◆ Brief
Determine how many of the lines below hold the word "moment". Give the number and nothing else.

Extracted records:

══════

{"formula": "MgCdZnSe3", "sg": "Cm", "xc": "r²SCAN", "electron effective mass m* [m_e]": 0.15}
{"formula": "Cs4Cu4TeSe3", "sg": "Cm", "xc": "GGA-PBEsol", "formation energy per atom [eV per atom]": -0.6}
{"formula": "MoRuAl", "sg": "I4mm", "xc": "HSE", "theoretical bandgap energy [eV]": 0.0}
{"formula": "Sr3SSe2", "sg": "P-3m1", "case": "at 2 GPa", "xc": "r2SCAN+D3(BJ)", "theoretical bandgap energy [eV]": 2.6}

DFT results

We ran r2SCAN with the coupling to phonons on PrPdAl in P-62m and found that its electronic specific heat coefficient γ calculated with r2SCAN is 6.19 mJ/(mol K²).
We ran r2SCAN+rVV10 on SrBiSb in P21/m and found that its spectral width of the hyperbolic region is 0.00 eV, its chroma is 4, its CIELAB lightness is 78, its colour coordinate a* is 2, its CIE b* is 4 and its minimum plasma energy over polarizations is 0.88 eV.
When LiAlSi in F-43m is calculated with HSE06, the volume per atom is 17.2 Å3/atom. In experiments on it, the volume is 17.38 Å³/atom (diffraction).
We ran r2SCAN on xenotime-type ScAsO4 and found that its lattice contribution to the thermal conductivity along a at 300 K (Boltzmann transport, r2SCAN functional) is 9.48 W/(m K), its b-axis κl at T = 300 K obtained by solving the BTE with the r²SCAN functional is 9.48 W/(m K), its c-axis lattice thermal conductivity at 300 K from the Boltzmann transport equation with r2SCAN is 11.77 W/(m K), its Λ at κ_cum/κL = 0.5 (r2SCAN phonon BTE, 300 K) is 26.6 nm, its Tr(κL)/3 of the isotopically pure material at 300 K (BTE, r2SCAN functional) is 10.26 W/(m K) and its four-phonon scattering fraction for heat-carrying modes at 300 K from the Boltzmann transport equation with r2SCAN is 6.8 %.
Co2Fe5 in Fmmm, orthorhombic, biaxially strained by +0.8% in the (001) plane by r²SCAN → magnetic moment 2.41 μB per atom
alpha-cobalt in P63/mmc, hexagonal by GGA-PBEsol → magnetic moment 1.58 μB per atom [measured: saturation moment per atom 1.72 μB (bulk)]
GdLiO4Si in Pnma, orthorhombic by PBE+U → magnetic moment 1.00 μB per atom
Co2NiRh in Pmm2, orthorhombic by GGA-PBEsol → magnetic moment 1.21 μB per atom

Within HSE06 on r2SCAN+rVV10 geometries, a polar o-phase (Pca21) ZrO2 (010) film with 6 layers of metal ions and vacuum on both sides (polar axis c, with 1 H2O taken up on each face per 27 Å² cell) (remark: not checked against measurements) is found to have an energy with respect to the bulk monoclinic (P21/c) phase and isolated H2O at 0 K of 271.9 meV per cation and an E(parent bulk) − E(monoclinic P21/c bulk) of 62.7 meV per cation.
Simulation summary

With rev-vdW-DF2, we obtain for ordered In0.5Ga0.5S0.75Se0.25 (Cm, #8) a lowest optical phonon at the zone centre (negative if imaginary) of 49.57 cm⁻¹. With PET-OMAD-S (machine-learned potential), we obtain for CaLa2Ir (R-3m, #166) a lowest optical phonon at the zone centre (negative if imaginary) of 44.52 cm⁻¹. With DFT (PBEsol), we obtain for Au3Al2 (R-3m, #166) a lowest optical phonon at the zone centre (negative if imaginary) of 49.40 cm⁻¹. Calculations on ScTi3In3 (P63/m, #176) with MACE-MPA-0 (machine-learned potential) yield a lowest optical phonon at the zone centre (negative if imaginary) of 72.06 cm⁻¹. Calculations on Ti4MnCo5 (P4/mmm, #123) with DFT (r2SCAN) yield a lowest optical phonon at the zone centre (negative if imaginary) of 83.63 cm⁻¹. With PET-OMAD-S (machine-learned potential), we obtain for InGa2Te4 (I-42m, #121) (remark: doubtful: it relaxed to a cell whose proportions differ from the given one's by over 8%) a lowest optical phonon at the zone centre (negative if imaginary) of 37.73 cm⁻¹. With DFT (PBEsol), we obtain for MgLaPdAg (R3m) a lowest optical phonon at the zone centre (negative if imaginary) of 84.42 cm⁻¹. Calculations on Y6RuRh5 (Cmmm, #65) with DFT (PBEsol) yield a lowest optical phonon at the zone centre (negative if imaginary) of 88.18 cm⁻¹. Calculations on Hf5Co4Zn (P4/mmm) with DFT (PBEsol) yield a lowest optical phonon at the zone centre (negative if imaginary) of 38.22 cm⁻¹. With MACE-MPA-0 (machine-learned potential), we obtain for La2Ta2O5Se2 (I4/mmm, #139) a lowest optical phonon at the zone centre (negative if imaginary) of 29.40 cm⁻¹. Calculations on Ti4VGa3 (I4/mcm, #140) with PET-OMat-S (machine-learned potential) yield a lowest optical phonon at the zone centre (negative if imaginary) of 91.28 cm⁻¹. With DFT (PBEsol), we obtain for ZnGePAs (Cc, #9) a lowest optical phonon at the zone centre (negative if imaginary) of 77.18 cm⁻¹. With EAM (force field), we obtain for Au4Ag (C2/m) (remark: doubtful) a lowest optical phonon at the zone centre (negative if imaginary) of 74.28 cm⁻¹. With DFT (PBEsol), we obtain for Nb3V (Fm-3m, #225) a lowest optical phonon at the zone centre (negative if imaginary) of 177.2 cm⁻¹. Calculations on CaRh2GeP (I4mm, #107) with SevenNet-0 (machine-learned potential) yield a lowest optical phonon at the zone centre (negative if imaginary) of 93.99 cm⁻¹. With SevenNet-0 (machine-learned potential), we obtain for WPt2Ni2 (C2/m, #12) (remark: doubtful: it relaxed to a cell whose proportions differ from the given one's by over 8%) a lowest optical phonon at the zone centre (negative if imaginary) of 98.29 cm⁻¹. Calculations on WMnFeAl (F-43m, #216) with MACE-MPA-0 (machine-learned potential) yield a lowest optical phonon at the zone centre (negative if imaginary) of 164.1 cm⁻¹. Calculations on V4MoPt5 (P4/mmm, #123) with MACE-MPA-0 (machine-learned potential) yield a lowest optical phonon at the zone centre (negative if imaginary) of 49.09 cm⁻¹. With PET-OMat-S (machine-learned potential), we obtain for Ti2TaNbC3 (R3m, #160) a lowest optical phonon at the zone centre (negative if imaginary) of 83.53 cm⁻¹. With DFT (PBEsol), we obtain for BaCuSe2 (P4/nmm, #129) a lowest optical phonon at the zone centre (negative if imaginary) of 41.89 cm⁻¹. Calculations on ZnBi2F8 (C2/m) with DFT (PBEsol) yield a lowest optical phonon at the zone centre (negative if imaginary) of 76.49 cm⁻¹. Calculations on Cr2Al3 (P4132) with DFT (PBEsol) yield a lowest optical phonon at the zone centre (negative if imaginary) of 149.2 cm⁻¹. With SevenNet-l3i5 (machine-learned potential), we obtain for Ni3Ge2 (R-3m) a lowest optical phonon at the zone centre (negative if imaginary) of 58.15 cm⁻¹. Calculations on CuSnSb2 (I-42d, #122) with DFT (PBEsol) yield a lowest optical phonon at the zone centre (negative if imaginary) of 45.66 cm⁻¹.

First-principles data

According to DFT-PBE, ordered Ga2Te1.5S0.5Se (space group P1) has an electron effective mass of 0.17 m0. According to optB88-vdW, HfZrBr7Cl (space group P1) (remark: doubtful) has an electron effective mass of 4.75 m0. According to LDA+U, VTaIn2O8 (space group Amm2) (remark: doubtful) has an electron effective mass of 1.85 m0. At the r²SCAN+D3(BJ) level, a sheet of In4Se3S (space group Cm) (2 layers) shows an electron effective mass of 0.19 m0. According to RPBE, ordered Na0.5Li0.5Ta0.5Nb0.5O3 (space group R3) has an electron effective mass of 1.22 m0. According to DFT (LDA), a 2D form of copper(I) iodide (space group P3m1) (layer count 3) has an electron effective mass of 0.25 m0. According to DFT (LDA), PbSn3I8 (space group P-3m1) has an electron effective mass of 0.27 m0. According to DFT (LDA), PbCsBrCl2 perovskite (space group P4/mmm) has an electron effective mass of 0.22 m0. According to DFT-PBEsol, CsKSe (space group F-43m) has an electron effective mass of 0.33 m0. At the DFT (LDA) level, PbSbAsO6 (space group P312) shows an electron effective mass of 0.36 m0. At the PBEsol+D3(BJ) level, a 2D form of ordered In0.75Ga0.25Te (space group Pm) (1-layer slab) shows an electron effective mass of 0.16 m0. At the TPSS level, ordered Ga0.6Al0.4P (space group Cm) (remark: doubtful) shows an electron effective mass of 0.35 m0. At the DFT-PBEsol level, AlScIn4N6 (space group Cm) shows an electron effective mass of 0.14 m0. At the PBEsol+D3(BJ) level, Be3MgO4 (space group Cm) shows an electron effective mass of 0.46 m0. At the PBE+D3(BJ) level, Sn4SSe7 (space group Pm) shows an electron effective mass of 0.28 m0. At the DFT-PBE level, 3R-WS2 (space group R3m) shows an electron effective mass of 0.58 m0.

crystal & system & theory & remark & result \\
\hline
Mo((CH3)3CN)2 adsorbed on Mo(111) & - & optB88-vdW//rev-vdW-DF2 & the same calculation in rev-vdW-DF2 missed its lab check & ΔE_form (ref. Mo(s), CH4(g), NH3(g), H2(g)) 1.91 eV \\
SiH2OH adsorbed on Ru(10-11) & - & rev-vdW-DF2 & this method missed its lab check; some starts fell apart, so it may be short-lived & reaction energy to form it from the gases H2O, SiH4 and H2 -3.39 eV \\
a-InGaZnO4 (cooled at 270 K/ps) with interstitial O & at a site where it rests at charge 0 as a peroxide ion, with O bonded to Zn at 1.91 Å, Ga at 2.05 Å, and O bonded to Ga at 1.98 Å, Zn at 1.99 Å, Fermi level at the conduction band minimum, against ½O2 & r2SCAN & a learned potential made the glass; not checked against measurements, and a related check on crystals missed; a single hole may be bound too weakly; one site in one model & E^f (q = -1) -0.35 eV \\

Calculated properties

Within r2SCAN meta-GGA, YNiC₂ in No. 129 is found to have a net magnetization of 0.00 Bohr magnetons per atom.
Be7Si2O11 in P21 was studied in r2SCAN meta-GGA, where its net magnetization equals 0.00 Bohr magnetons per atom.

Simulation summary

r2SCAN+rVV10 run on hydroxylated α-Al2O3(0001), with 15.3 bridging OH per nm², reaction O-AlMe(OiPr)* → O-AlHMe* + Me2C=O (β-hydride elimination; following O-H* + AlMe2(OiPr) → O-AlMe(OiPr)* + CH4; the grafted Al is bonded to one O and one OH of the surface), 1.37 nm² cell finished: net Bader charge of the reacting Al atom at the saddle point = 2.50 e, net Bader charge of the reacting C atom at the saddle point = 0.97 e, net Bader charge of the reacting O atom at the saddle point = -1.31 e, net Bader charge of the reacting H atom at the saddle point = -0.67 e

══════

◆ Reply
4